In June 2008, Kenosha Pierhead Lighthouse, deemed excess by the Coast Guard, was offered at no cost to eligible entities, including federal, state and local agencies, non-profit corporations, educational agencies, or community development organizations. After no qualified group stepped forward to assume responsibility for the lighthouse, it was placed on the General Services Administration auction website starting on October 18, 2010. Since the fifty-foot-tall cylindrical tower offers no living space and a potential owner would have to obtain a lease from the U.S. Army Corps of Engineers, which owns the pier, it is not too surprising that the minimum bid of $10,000 was not received before the auction closed on December 2.

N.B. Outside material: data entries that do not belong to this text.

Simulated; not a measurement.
{"formula": "Ag2SeF6", "space_group": "C2/m", "property": "shifts of the vibrations at Γ with pressure", "method": {"name": "harmonic modes at Γ, from force constants by perturbation theory in r²SCAN, in cells with 2% less and more volume, with the shape and atoms relaxed", "program": "The DFT code, with our own scripts for the modes and their slopes", "known_error": "In our tests on 14 insulators without moments, half of 62 measured slopes, all under 10 cm⁻¹ per GPa, were met within 0.4, and nine in ten within 1.1."}, "notes": ["A Grüneisen parameter is −d ln ν/d ln V, and a slope is that times the frequency over the bulk modulus, both at zero pressure and 0 K.", "A line whose frequency is imaginary or zero is given no shift.", "Under 50 cm⁻¹ neither a Grüneisen parameter nor a slope counts as a value, since a small error in the forces can change them much.", "In our tests, two codes' Grüneisen parameters differed by up to 0.15 for lines above 170 cm⁻¹, and mostly by up to 0.4 for those from 90 to 150, and none under 90 was compared. For a line near 90 cm⁻¹ that pressure softens fast, they were −5.9 and −4.4.", "Polar modes are taken at their transverse frequencies.", "The cell's angles change too, so the axes' changes needn't add up to the volume's.", "A negative frequency is an imaginary one.", "Wavevectors q are in the reciprocal axes of the conventional cell.", "The remaining notes are on the crystal's structure and ground state.", "r²SCAN puts Cu's and Ag's filled d levels too high, so such a compound's gap is typically 1 to 2 eV too narrow, and can close."], "caution": "Some of these results are doubtful; see the notes after them.", "structure": {"cell": {"a": 6.747, "b": 7.323, "c": 5.803, "beta": 113.77}, "sites": [["Ag", "4i", 0.3525, 0, 0.6293], ["Se", "2a", 0, 0, 0], ["F", "4i", 0.2938, 0, 0.0199], ["F", "8j", 0.0867, 0.1786, 0.2724]], "relaxed_in": "r²SCAN", "starting_structure": "a calculated one from the Alexandria database"}, "values": {"highest_mode_slope_cm-1_per_GPa": null, "highest_mode_gruneisen_parameter": null, "least_gruneisen_parameter_of_modes_from_50_cm-1": null, "modes": [{"frequency_cm-1": -169, "symmetry": "Au", "allowed_in": "infrared", "gruneisen_parameter": null, "slope_cm-1_per_GPa": null, "kinetic_energy_and_motion": "F 98%; bends SeF₆ groups"}, {"frequency_cm-1": -112, "symmetry": "Bu", "allowed_in": "infrared", "gruneisen_parameter": null, "slope_cm-1_per_GPa": null, "kinetic_energy_and_motion": "F 92%"}, {"frequency_cm-1": -19, "symmetry": "Bg", "allowed_in": "Raman", "gruneisen_parameter": null, "slope_cm-1_per_GPa": null, "kinetic_energy_and_motion": "F 97%; turns SeF₆ groups"}, {"frequency_cm-1": 47, "symmetry": "Bu", "allowed_in": "infrared", "gruneisen_parameter": null, "slope_cm-1_per_GPa": null, "kinetic_energy_and_motion": "F 74%, Ag 17%"}, {"frequency_cm-1": 58, "symmetry": "Ag", "allowed_in": "Raman", "gruneisen_parameter": null, "slope_cm-1_per_GPa": null, "kinetic_energy_and_motion": "Ag 78%, F 22%"}, {"frequency_cm-1": 78, "symmetry": "Bu", "allowed_in": "infrared", "gruneisen_parameter": null, "slope_cm-1_per_GPa": null, "kinetic_energy_and_motion": "F 56%, Ag 36%"}, {"frequency_cm-1": 95, "symmetry": "Bg", "allowed_in": "Raman", "gruneisen_parameter": null, "slope_cm-1_per_GPa": null, "kinetic_energy_and_motion": "F 51%, Ag 49%"}, {"frequency_cm-1": 110, "symmetry": "Ag", "allowed_in": "Raman", "gruneisen_parameter": null, "slope_cm-1_per_GPa": null, "kinetic_energy_and_motion": "Ag 94%"}, {"frequency_cm-1": 115, "symmetry": "Au", "allowed_in": "infrared", "gruneisen_parameter": null, "slope_cm-1_per_GPa": null, "kinetic_energy_and_motion": "F 53%, Ag 34%"}, {"frequency_cm-1": 117, "symmetry": "Bg", "allowed_in": "Raman", "gruneisen_parameter": null, "slope_cm-1_per_GPa": null, "kinetic_energy_and_motion": "F 52%, Ag 48%"}, {"frequency_cm-1": 129, "symmetry": "Ag", "allowed_in": "Raman", "gruneisen_parameter": null, "slope_cm-1_per_GPa": null, "kinetic_energy_and_motion": "F 74%, Ag 26%; turns SeF₆ groups"}, {"frequency_cm-1": 150, "symmetry": "Au", "allowed_in": "infrared", "gruneisen_parameter": null, "slope_cm-1_per_GPa": null, "kinetic_energy_and_motion": "F 96%; bends SeF₆ groups"}, {"frequency_cm-1": 182, "symmetry": "Bu", "allowed_in": "infrared", "gruneisen_parameter": null, "slope_cm-1_per_GPa": null, "kinetic_energy_and_motion": "F 55%, Ag 34%"}, {"frequency_cm-1": 189, "symmetry": "Au", "allowed_in": "infrared", "gruneisen_parameter": null, "slope_cm-1_per_GPa": null, "kinetic_energy_and_motion": "F 74%, Se 17%; bends SeF₆ groups"}, {"frequency_cm-1": 210, "symmetry": "Bg", "allowed_in": "Raman", "gruneisen_parameter": null, "slope_cm-1_per_GPa": null, "kinetic_energy_and_motion": "F 100%; bends SeF₆ groups"}, {"frequency_cm-1": 227, "symmetry": "Ag", "allowed_in": "Raman", "gruneisen_parameter": null, "slope_cm-1_per_GPa": null, "kinetic_energy_and_motion": "F 99%; bends SeF₆ groups"}, {"frequency_cm-1": 245, "symmetry": "Ag", "allowed_in": "Raman", "gruneisen_parameter": null, "slope_cm-1_per_GPa": null, "kinetic_energy_and_motion": "F 99%; bends SeF₆ groups"}, {"frequency_cm-1": 256, "symmetry": "Bu", "allowed_in": "infrared", "gruneisen_parameter": null, "slope_cm-1_per_GPa": null, "kinetic_energy_and_motion": "F 91%; bends SeF₆ groups"}, {"frequency_cm-1": 323, "symmetry": "Bu", "allowed_in": "infrared", "gruneisen_parameter": null, "slope_cm-1_per_GPa": null, "kinetic_energy_and_motion": "Se 64%, F 35%; stretches Se–F antisymmetrically"}, {"frequency_cm-1": 331, "symmetry": "Bu", "allowed_in": "infrared", "gruneisen_parameter": null, "slope_cm-1_per_GPa": null, "kinetic_energy_and_motion": "Se 59%, F 41%; stretches Se–F antisymmetrically"}, {"frequency_cm-1": 344, "symmetry": "Au", "allowed_in": "infrared", "gruneisen_parameter": null, "slope_cm-1_per_GPa": null, "kinetic_energy_and_motion": "F 51%, Se 49%; stretches Se–F antisymmetrically"}, {"frequency_cm-1": 380, "symmetry": "Ag", "allowed_in": "Raman", "gruneisen_parameter": null, "slope_cm-1_per_GPa": null, "kinetic_energy_and_motion": "F 100%; stretches Se–F antisymmetrically"}, {"frequency_cm-1": 384, "symmetry": "Bg", "allowed_in": "Raman", "gruneisen_parameter": null, "slope_cm-1_per_GPa": null, "kinetic_energy_and_motion": "F 100%; stretches Se–F antisymmetrically"}, {"frequency_cm-1": 518, "symmetry": "Ag", "allowed_in": "Raman", "gruneisen_parameter": null, "slope_cm-1_per_GPa": null, "kinetic_energy_and_motion": "F 100%; stretches Se–F symmetrically"}], "bulk_modulus_GPa": 29, "percent_change_of_axes_for_1_percent_of_volume": {"a": 0.49, "b": 0.29, "c": 0.58}}, "ground_state": {"method": "r²SCAN", "program": "dft", "energy_above_hull_meV_per_atom": 56, "magnetic_order": "none"}, "notes_on_the_results": {"notes": ["An imaginary frequency means that in r²SCAN the crystal would distort along that vibration. Moving the atoms along the vibration at 169i cm⁻¹ would lower the space group to C2.", "No shift counts as a value, since the structure is unstable as calculated.", "Its harmonic spectrum, by frozen waves, has a mode of 175i cm⁻¹ at q = (1, 0, 1/2), so the crystal may distort at 0 K, and all of this is for the undistorted structure."]}, "run_times": {"this_property": ["r²SCAN relaxation in a fixed cell, 9 runs (9 atoms, 324 k-points): from 7 s (1 step) to 15 s (5 steps) on 16 vCPUs (AMD EPYC), summing to 1.8 min.", "r²SCAN DFPT Γ-point phonons with their ground state, 3 runs (9 atoms, 100 k-points): 19 to 22 s each on 16 vCPUs (Intel Xeon), summing to 61 s.", "Together these used 46 vCPU-minutes."]}}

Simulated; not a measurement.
{"formula": "Cs2MnAlTe4", "space_group": "Fddd", "property": "relaxed structure and formation energy", "method": {"name": "r²SCAN+rVV10", "program": "dft"}, "notes": ["A learned potential took the relaxation's first steps, and DFT finished it. No distortion of lower symmetry was looked for, except any that an order of spins or orbitals brings, so the crystal may be unstable against one.", "The values with spin–orbit coupling rest on a further run, with no atom moved and the spins started along c. All the others leave it out.", "The hull is built from a list of measured and predicted phases of these elements, in the same method. Most of those were relaxed by a learned potential and then loosely by DFT, which in a few left the potential's cell as it was.", "In our tests the cohesive energies of 22 transition metals missed by 0.4 eV per atom on average, and a compound carries its elements' errors in proportion.", "Our list of phases has no other structure of this formula, so none was compared.", "Its gap is called direct or indirect in the zone of the magnetic cell, which is twice as large as the crystal's primitive cell and folds its bands.", "r²SCAN+rVV10 can choose the wrong magnetic order, or give one to a crystal that really has none."], "caution": "Some of these results are doubtful; see the notes after them.", "structure": {"origin_choice": 2, "cell": {"a": 6.732, "b": 13.377, "c": 27.324}, "sites": [["Cs", "16g", 0.125, 0.125, 0.443], ["Mn", "8a", 0.125, 0.125, 0.125], ["Al", "8b", 0.125, 0.125, 0.625], ["Te", "32h", 0.1223, 0.2821, 0.9335]], "relaxed_in": "r²SCAN+rVV10", "before_relaxation": {"source": "a calculated one from the Alexandria database", "space_group": "Fddd", "origin_choice": 2, "cell": {"a": 6.691, "b": 14.328, "c": 27.745}, "sites": [["Cs", "16g", 0.125, 0.125, 0.4425], ["Mn", "8a", 0.125, 0.125, 0.125], ["Al", "8b", 0.125, 0.125, 0.625], ["Te", "32h", 0.1239, 0.2833, 0.9318]]}}, "values": {"formation_energy_eV_per_atom": -0.892, "energy_above_hull_meV_per_atom": 64, "cohesive_energy_eV_per_atom": 3.24, "band_gap_eV": 0.2, "gap_is_direct": false, "least_direct_gap_eV": 0.3, "density_g_per_cm3": 4.63, "volume_Å3_per_atom": 38.45, "magnetic_order": "antiferromagnetic", "kind_of_order_is_decided_in_this_method": true, "net_moment_μB_per_formula_unit": 0.0, "formation_energy_with_spin_orbit_eV_per_atom": -0.888, "band_gap_with_spin_orbit_eV": 0.14, "dimensions_of_bonding": 3, "is_polar": false, "nearest_neighbours_Å": {"Al–Te": 2.62, "Mn–Te": 2.65, "Cs–Te": 3.96}, "neighbours": {"Cs": "8 Te (4 at 3.96, 2 at 3.99 and 2 at 4.05 Å) [2 more Te at 4.60 Å]", "Mn": "4 Te at 2.65 Å [MnTe₄ tetrahedron, angles 100 to 124°]", "Al": "4 Te at 2.62 Å [AlTe₄ tetrahedron, angles 101 to 123°]", "Te": "1 Al at 2.62 Å, 1 Mn at 2.65 Å (Al–Te–Mn 79°) and 4 Cs (2 at 3.96, 1 at 3.99 and 1 at 4.05 Å)"}, "shortest_distances_of_other_pairs_Å": {"Mn–Al": 3.37}, "lowest_mixture_of_other_formulas": [{"formula": "CsAlTe2", "space_group": "C2/c", "share_of_atoms": 0.5, "formation_energy_eV_per_atom": -1.0, "structure_is_from": "Alexandria"}, {"formula": "Cs2Mn3Te4", "space_group": "Ibam", "share_of_atoms": 0.375, "formation_energy_eV_per_atom": -0.953, "structure_is_from": "the Materials Project"}, {"formula": "Cs2Te5", "space_group": "Cmcm", "share_of_atoms": 0.073, "formation_energy_eV_per_atom": -0.686, "structure_is_from": "the Materials Project"}, {"formula": "Cs2Te3", "space_group": "Cmc2_1", "share_of_atoms": 0.052, "formation_energy_eV_per_atom": -0.924, "structure_is_from": "the Materials Project"}], "energy_above_that_mixture_meV_per_atom": 64}, "notes_on_the_results": {"notes": ["Through its 4 Te, Mn shares edges with 2 Al. Through its 4 Te, Al shares edges with 2 Mn. That count leaves out Cs.", "The formation energy is relative to bcc Cs, antiferromagnetic δ-Mn (lower in r²SCAN+rVV10 than its usual form), fcc Al and trigonal Te.", "Spin–orbit coupling changes the gap by at most a third, and on average narrows the direct gaps by under a third of the least one, so the bands are taken not to be inverted by it. Its band edges weren't searched for again with spin–orbit coupling, so its gap with that may be too wide.", "Calculated moments can open a gap as narrow as this crystal's in one that is really a metal, as r²SCAN's do in TaSe₂, though a real gap may also be wider."], "on_the_method": {"known_error": "On compounds with a large volume per atom in our tests, it missed measured formation enthalpies by 0.06 eV per atom and volumes by 1.7% on average. Its competing phases and elements may have used any of our builds. Put on one zero, their energies agreed within 0.13 meV per atom in nine of ten, but about one magnetic run in fifty ended in another state."}}, "run_times": {"relaxation_and_ground_state": ["The learned potential PET-OMat, first guess at the structure, which DFT may not use (16 atoms): 8 s on 4 vCPUs (AMD EPYC).", "r²SCAN+rVV10 single point (16 atoms, 20 k-points, spin-polarised): 28 s on 4 vCPUs (Intel Xeon).", "r²SCAN+rVV10 single point, 10 runs (spin-polarised, light settings): from 20 s (16 atoms, 144 k-points) to 1.9 min (64 atoms, 36 k-points) on 16 vCPUs, summing to 6.8 min.", "r²SCAN+rVV10 relaxation, 5 runs (spin-polarised): from 14 s (16 atoms, 81 k-points, 2 steps) to 96 s (32 atoms, 80 k-points, 2 steps) on 16 vCPUs, summing to 5.0 min.", "r²SCAN+rVV10 single point with band energies, 4 runs (32 atoms, spin-polarised): from 52 s (12 k-points, bands at 14 k-points) to 9.3 min (80 k-points, bands at 60 k-points) on 16 vCPUs, summing to 15 min.", "r²SCAN+rVV10+SOC single point with band energies (32 atoms, 12 k-points, bands at 14 k-points): 3.4 min on 16 vCPUs (Intel Xeon).", "Together these used 8.0 vCPU-hours."]}}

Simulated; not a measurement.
{"formula": "Cs2AgAmI6", "space_group": "Fm-3m", "property": "magnetic ground state among collinear orders", "method": {"name": "r²SCAN+rVV10", "program": "dft", "known_error": "On compounds of Ce, Yb and the actinides in our tests, it told rightly whether a magnet has a net moment or is an antiferromagnet in 29 of 41, and gave moments to 30 of 43 that have no magnetic order."}, "notes": ["The moments are spins alone, and a site's is that within a sphere whose radius is about 0.4 of its atom's shortest bond.", "The values with spin–orbit coupling rest on a further run, with no atom moved and the spins started along c. All the others leave it out.", "The polarisation is averaged over about 0.1 eV.", "Nearly all the compounds of Am from which the hull is built are copies of like elements' compounds, so a missing competing phase is likelier than usual.", "A partly filled 5f shell has several states in r²SCAN, and a calculation can end in one that is up to 0.1 eV per atom above the lowest, with another gap and another ranking of the magnetic orders. In our tests against measurement, r²SCAN bound trivalent americium too weakly, by about 0.8 eV for each Am atom, and tetravalent by 0.4. So it can make americium divalent where it really isn't.", "The moments on americium are the spins alone, without the orbital moment. In trivalent americium, the usual kind, the orbital moment cancels the spin, so americium may really have no moment.", "Without a U, r²SCAN+rVV10 can turn an insulating oxide or halide with moments into a metal.", "r²SCAN+rVV10 can give a metal moments that are too large, or that the real one lacks, and can choose the wrong order."], "caution": "Some of these results are doubtful; see the notes after them.", "values": {"magnetic_order": "ferromagnetic", "kind_of_order_is_decided_in_this_method": false, "net_moment_μB_per_formula_unit": 6.0, "magnetisation_T": 0.16, "site_moments_μB": {"Ag": -0.04, "Am": 6.09, "I": -0.04}, "spin_polarisation_at_fermi_level_percent": 100, "whole_band_gap_of_the_insulating_spin_eV": 3.25, "with_spin_orbit": {"sizes_of_spin_moments_μB": {"Am": 5.88}, "net_spin_moment_μB_per_formula_unit": 5.88}, "without_it_on_the_same_k_points": {"sizes_of_spin_moments_μB": {"Am": 6.1}, "net_spin_moment_μB_per_formula_unit": 6.0}, "list_of_orders_from_another_structure_or_filling": [{"order": "spins opposed in 7/12 of the Am–Am pairs at 8.52 Å", "energy_meV_per_magnetic_atom": -10.8}, {"order": "parallel spins", "energy_meV_per_magnetic_atom": 0}, {"order": "spins opposed in 2/3 of the Am–Am pairs at 8.52 Å", "energy_meV_per_magnetic_atom": 6.4}, {"order": "spins opposed in half of the Am–Am pairs at 8.52 Å", "energy_meV_per_magnetic_atom": 11.2}]}, "structure": {"cell": {"a": 12.061}, "sites": [["Cs", "8c", 0.25, 0.25, 0.25], ["Ag", "4a", 0, 0, 0], ["Am", "4b", 0.5, 0.5, 0.5], ["I", "24e", 0.2461, 0, 0]], "relaxed_in": "r²SCAN+rVV10", "starting_structure": "a guess, made by putting other elements into another crystal's structure, with its cell estimated from like compounds, by learned potentials and a fit to DFT's volumes"}, "ground_state": {"method": "r²SCAN+rVV10", "program": "dft", "energy_above_hull_meV_per_atom": 19}, "notes_on_the_results": {"notes": ["By their coarse meshes of k-points, the list's energies can be several meV off.", "The runs in the list of orders had another structure, spin state or filling of the orbitals than the ground state, so their energies don't measure the coupling of its spins.", "The magnetic order is undecided, since the lowest states are too close to rank with confidence. One of them has opposed spins and no net moment, and the values are for another.", "This is the lowest state found from eight collinear starts. The list's distances and energies, per Am, are from rougher runs with fewer k-points, on the structure to which parallel spins first relaxed. With the two compared states relaxed and with the full k-points, the best other state lies 3.1 meV per Am higher.", "Parallel spins gain 24 meV per Am on leaving the crystal's symmetry, under which the electrons share a degenerate level's orbitals equally. That comes from filling some of those orbitals rather than others, together with the distortion, and mostly from the filling if the atoms hardly move.", "Spin–orbit coupling, which the search of orders leaves out, splits an f shell's levels by itself, so the real crystal may gain nothing by distorting.", "A distortion to a lower symmetry strains the crystal by up to 1.4% and shifts atoms by up to 0.03 Å, which is averaged out in the structure that is given.", "It is a half-metal, with its gap in the minority spin. r²SCAN puts the filled 5f levels of americium too high and the empty ones too low, which can close a gap, and then makes its magnetic order and spin polarisation unreliable."]}}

A second auction for Kenosha Pierhead Lighthouse started on May 25, 2011 with a starting bid of $5,000. A bid for this amount was placed on June 17, and the auction closed on July 15 with a winning bid of $17,000. Five bidders participated in the auction, and the winner of the auction was John Burhani, a local artist. Burhani, who fished off the pier as a kid and learned to sail in Kenosha Harbor, felt the lighthouse would be the perfect space for his studio. After the interior of the tower was renovated during the spring of 2012, the lighthouse was opened on select days so the public can view Burhan’s work, which features marine scenes and sailboats. John Burhani passed away in 2015 at the age of forty-nine, following a courageous battle with non-Hodgkins lymphoma. Heather McGee, John’s wife, decided to create an artist in residence program at the lighthouse to honor her husband and keep his vision of the space alive. In 2017, four artists transformed the pierhead lighthouse into a creative art studio that attracted more than 700 visitors over a two-month period. “I am thrilled with the caliber of talent the participants have had and the positive interactions between the public and the residents,” lighthouse owner Heather McGee said. “I am eager to continue and grow this program, and 2018 is shaping up to have more artists and more opportunities for our community members to experience art in its many forms.”